(Work to complete)
• a. According to the text on cryptocurrency bull markets, what price did Bitcoin reach in April 2021?
• b. List the three companies that the text on cryptocurrency bull markets names in parentheses after "Institutional investments and endorsements".

(Document passage)
- - - -

Trump's election as President of the United States stirred waves in the financial and crypto markets. This marked the beginning of the fourth wave of the cryptocurrency bull market! 1. The first wave of the bull market: 2013

Time: Early 2013 to the end of 2013

Main driving factors: Increased early attention on Bitcoin, with some early users and investors entering the market.

Performance: Bitcoin's price soared from several dozen dollars at the beginning of the year to around $1,000 by the end.

Summary: This wave of the bull market was mainly triggered by the innovative value of Bitcoin, as the market began to recognize the potential of cryptocurrencies. However, the market was relatively small at the time, with high volatility that could easily be influenced by news and events, such as the infamous hack of the Mt. Gox exchange.

2. The second wave of the bull market: 2017

Time: Early 2017 to the end of 2017

Main driving factors: The ICO (Initial Coin Offering) boom and the rise of Ethereum.

Performance: Bitcoin price rose from $1,000 at the beginning of the year to nearly $20,000 by the end; other crypto assets like Ethereum also experienced rapid growth.

Summary: The bull market of 2017 was driven by the widespread application of Ethereum and its smart contract platform, with the ICO boom attracting a large number of investors into the market. A significant number of new projects launched on Ethereum led to broader recognition of the application and value of cryptocurrencies. The market subsequently entered a winter in 2018, mainly due to increased regulatory pressure and the bursting of the bubble.

3. The third wave of the bull market: 2020-2021

Time: Mid 2020 to the end of 2021

Main driving factors: Entry of institutional investors, rise of DeFi (Decentralized Finance) and NFTs (Non-Fungible Tokens).

Performance: Bitcoin price reached a historical high of about $64,000 in April 2021, and again reached about $69,000 by the end of the year. Platforms like Ethereum and Solana also saw significant growth, driving the fields of DeFi and NFTs.

Summary: The bull market from 2020 to 2021 was different from previous ones, marked by the massive influx of institutional capital that brought greater liquidity and stability. Institutional investments and endorsements (like those from Grayscale, MicroStrategy, and Tesla) have led cryptocurrencies to be viewed as a more mainstream asset class. Additionally, DeFi projects brought new vitality to the market, and the explosion of NFTs also boosted the value of digital art and virtual assets.

As the 2024 election concludes, the market's focus shifts back to potential policy changes from Trump and shifts in the global economy. In this context, the cryptocurrency market is also significantly impacted. So, how can we seize opportunities in this wave of the 'crypto boom' and achieve 'takeoff'?

- - - -

(Given information)
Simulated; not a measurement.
{"formula": "InVF6", "space_group": "Fm-3m", "property": "band gap and magnetic moments under pressure", "method": {"name": "r²SCAN+U (U = 1 eV on V), from cells of slightly less and more volume with the shape and atoms relaxed, at 0 K", "program": "dft", "known_error": "In our tests of r²SCAN on nine mostly stiff crystals without moments, the gap's dE/d ln V was on average 1.0 eV from the measured one and its dE/dP 7 meV per GPa, though a soft crystal's error per GPa can be many times that, and those tests say nothing of a magnet's slopes."}, "notes": ["The remaining notes are on the crystal's structure and ground state.", "In our tests on five chlorides and bromides, the gap in r²SCAN with a U was up to 1.5 eV too narrow. We have tested no fluoride, whose gap may be several eV too narrow.", "r²SCAN+U can choose the wrong magnetic order, or give one to a crystal that really has none."], "caution": "Some of these results are doubtful; see the notes after them.", "values": {"gap_slope_with_pressure_meV_per_GPa": -7.7, "gap_slope_with_log_volume_eV": 0.82, "least_direct_gap_slope_with_log_volume_eV": 0.52, "log_moment_slope_with_log_volume": 0.04, "hydrostatic_bulk_modulus_GPa": 105}, "structure": {"cell": {"a": 8.011}, "sites": [["In", "4a", 0, 0, 0], ["V", "4b", 0.5, 0.5, 0.5], ["F", "24e", 0.258, 0, 0]], "relaxed_in": "r²SCAN+U (U = 1 eV on V)", "starting_structure": "a calculated one from the Alexandria database"}, "ground_state": {"method": "r²SCAN+U", "program": "dft", "energy_above_hull_meV_per_atom": 24, "band_gap_eV": 1.82, "magnetic_order": "ferromagnetic", "kind_of_order_is_decided_in_this_method": false}, "notes_on_the_results": {"notes": ["With 2% less and more volume (steps of 0.02 in ln V), and the shape and atoms relaxed, in the same magnetic order, the pressure changes by +2.20 and −2.01 GPa, which is a bulk modulus of 105 GPa.", "The r²SCAN+U gap changes by −17 meV when squeezed and by +16 meV when stretched, so dE/d ln V is 0.82 eV and dE/dP is −7.7 meV per GPa.", "The least direct gap changes by −11 meV when squeezed and by +10 meV when stretched, so its dE/d ln V is 0.52 eV and its dE/dP is −5.0 meV per GPa.", "The integral of the spin density's size, which is 0.26 μB per atom, changes by −0.08% when squeezed and by +0.09% when stretched, so d ln m/d ln V is 0.04. The net moment doesn't change.", "A small strain leads to a lower energy, so the structure may be unstable, and these results are for it with its symmetry kept.", "A slope of under 1 eV in the volume is within the method's error, so even its sign is unsure.", "The remaining notes are on the crystal's structure and ground state.", "The magnetic order is undecided, since the lowest states are too close to rank with confidence.", "The gap depends on the order: in r²SCAN+U and on the same k-points, another state, with opposed spins and no net moment, has a gap that is 0.10 eV wider."]}, "run_times": {"this_property": ["r²SCAN+U relaxation in a fixed cell, 5 runs (8 atoms, 7×7×7 k-mesh, spin-polarised): from 9 s (1 step) to 18 s (3 steps) on 16 vCPUs (AMD EPYC), summing to 56 s.", "r²SCAN+U single point with band energies, 3 runs (8 atoms, 7×7×7 k-mesh, bands at 37 k-points, spin-polarised): 15 to 17 s each on 4 vCPUs (AMD EPYC), summing to 48 s.", "Together these used 18 vCPU-minutes."]}}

- - - -

(Responses by item number)
• a. About $64,000.

• b. Grayscale, MicroStrategy, and Tesla